— Task to complete —
Once you find a line containing the word "enthalpy" in the entries below, copy it.

— Task input —
○ ○ ○ ○ ○ ○ ○

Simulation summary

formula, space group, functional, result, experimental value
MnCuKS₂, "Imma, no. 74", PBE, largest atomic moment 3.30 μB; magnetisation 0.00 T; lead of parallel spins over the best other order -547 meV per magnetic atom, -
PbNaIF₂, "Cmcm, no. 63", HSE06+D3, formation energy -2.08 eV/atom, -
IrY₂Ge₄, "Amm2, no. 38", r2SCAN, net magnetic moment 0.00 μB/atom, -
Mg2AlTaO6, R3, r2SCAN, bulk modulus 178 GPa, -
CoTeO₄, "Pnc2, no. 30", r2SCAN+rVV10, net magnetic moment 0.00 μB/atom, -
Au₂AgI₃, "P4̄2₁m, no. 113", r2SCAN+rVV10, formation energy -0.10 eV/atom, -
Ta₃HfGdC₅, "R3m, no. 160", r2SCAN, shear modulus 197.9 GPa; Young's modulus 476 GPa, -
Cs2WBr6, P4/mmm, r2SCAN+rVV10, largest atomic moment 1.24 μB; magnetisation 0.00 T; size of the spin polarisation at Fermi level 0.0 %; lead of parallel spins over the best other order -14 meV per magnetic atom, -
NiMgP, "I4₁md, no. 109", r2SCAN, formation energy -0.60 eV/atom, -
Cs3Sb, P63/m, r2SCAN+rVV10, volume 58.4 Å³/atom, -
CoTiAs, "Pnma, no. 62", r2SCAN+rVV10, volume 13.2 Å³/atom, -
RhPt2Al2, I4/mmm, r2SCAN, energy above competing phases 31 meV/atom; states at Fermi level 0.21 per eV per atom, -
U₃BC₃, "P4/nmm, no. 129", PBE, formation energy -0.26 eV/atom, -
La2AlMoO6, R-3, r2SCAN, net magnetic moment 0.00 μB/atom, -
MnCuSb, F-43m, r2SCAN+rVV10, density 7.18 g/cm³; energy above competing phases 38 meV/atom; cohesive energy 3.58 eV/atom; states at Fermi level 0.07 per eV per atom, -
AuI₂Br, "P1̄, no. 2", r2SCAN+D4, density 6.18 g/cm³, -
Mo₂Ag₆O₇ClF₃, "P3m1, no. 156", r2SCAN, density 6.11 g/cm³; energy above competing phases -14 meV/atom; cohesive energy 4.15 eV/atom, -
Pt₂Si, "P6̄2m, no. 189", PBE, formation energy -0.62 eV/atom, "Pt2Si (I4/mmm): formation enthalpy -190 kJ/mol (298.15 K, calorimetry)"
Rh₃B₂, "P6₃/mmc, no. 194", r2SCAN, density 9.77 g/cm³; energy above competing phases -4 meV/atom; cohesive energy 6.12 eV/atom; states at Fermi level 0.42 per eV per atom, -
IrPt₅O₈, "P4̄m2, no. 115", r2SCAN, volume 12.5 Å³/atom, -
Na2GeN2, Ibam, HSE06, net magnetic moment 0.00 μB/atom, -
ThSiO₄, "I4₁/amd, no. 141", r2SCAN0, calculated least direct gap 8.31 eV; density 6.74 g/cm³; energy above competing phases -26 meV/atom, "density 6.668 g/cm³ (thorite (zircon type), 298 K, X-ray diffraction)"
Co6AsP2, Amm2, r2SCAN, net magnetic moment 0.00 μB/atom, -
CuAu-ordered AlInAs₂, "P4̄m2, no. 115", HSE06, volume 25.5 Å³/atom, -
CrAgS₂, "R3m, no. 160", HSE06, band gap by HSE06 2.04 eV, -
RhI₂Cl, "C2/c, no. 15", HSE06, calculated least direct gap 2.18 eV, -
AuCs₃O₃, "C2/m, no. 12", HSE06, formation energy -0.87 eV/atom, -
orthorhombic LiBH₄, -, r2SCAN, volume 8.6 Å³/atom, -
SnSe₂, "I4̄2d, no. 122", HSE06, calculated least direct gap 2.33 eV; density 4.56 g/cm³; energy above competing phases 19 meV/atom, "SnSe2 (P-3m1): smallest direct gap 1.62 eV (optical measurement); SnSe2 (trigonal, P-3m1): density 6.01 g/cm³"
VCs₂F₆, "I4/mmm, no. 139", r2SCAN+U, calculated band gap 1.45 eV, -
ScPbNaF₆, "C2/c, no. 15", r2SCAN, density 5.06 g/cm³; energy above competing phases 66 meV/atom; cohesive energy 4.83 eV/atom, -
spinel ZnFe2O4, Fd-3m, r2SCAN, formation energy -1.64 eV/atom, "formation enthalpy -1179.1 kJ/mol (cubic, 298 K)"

○ ○ ○ ○ ○ ○ ○

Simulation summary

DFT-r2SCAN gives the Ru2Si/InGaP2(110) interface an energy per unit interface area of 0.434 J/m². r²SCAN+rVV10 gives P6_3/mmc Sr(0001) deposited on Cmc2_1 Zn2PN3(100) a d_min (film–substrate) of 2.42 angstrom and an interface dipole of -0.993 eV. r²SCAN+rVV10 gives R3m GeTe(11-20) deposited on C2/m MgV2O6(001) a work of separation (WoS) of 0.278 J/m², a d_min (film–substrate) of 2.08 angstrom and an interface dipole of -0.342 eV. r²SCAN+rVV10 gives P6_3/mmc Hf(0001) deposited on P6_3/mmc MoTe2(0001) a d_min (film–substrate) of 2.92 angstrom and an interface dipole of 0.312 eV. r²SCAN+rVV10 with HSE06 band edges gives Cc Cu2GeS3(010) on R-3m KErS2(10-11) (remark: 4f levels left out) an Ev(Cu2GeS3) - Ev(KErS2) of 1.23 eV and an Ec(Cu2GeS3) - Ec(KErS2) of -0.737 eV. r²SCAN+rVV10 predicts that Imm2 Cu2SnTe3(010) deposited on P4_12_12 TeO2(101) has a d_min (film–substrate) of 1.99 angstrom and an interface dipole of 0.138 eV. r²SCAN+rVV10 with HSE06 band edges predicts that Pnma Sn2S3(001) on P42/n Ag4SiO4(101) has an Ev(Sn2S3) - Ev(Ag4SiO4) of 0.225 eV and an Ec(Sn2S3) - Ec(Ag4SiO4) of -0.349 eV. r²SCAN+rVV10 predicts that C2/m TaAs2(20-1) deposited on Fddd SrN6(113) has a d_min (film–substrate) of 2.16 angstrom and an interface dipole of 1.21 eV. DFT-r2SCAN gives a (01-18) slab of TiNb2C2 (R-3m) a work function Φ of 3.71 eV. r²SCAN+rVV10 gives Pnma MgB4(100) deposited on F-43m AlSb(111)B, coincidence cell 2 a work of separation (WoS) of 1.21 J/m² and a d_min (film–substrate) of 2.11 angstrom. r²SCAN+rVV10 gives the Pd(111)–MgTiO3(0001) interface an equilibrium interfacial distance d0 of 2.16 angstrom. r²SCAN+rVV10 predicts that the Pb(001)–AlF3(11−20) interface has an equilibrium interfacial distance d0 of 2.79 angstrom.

○ ○ ○ ○ ○ ○ ○

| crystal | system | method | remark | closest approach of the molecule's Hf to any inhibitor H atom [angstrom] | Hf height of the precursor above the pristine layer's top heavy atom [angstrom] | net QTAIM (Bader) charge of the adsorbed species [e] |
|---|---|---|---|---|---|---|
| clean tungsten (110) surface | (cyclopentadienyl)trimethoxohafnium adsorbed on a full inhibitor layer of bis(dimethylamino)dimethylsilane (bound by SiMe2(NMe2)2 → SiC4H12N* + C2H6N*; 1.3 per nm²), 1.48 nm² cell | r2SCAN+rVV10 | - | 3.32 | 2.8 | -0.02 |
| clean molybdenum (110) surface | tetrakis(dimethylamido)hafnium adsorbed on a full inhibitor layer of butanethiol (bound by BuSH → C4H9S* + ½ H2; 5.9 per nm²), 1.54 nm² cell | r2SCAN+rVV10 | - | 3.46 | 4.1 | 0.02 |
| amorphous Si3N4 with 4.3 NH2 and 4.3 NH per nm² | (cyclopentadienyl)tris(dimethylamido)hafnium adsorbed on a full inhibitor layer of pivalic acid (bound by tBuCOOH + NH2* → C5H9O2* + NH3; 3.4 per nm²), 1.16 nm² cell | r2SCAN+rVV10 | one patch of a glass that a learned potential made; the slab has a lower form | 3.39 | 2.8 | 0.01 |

○ ○ ○ ○ ○ ○ ○

— Your response —
Pt₂Si, "P6̄2m, no. 189", PBE, formation energy -0.62 eV/atom, "Pt2Si (I4/mmm): formation enthalpy -190 kJ/mol (298.15 K, calorimetry)"
spinel ZnFe2O4, Fd-3m, r2SCAN, formation energy -1.64 eV/atom, "formation enthalpy -1179.1 kJ/mol (cubic, 298 K)"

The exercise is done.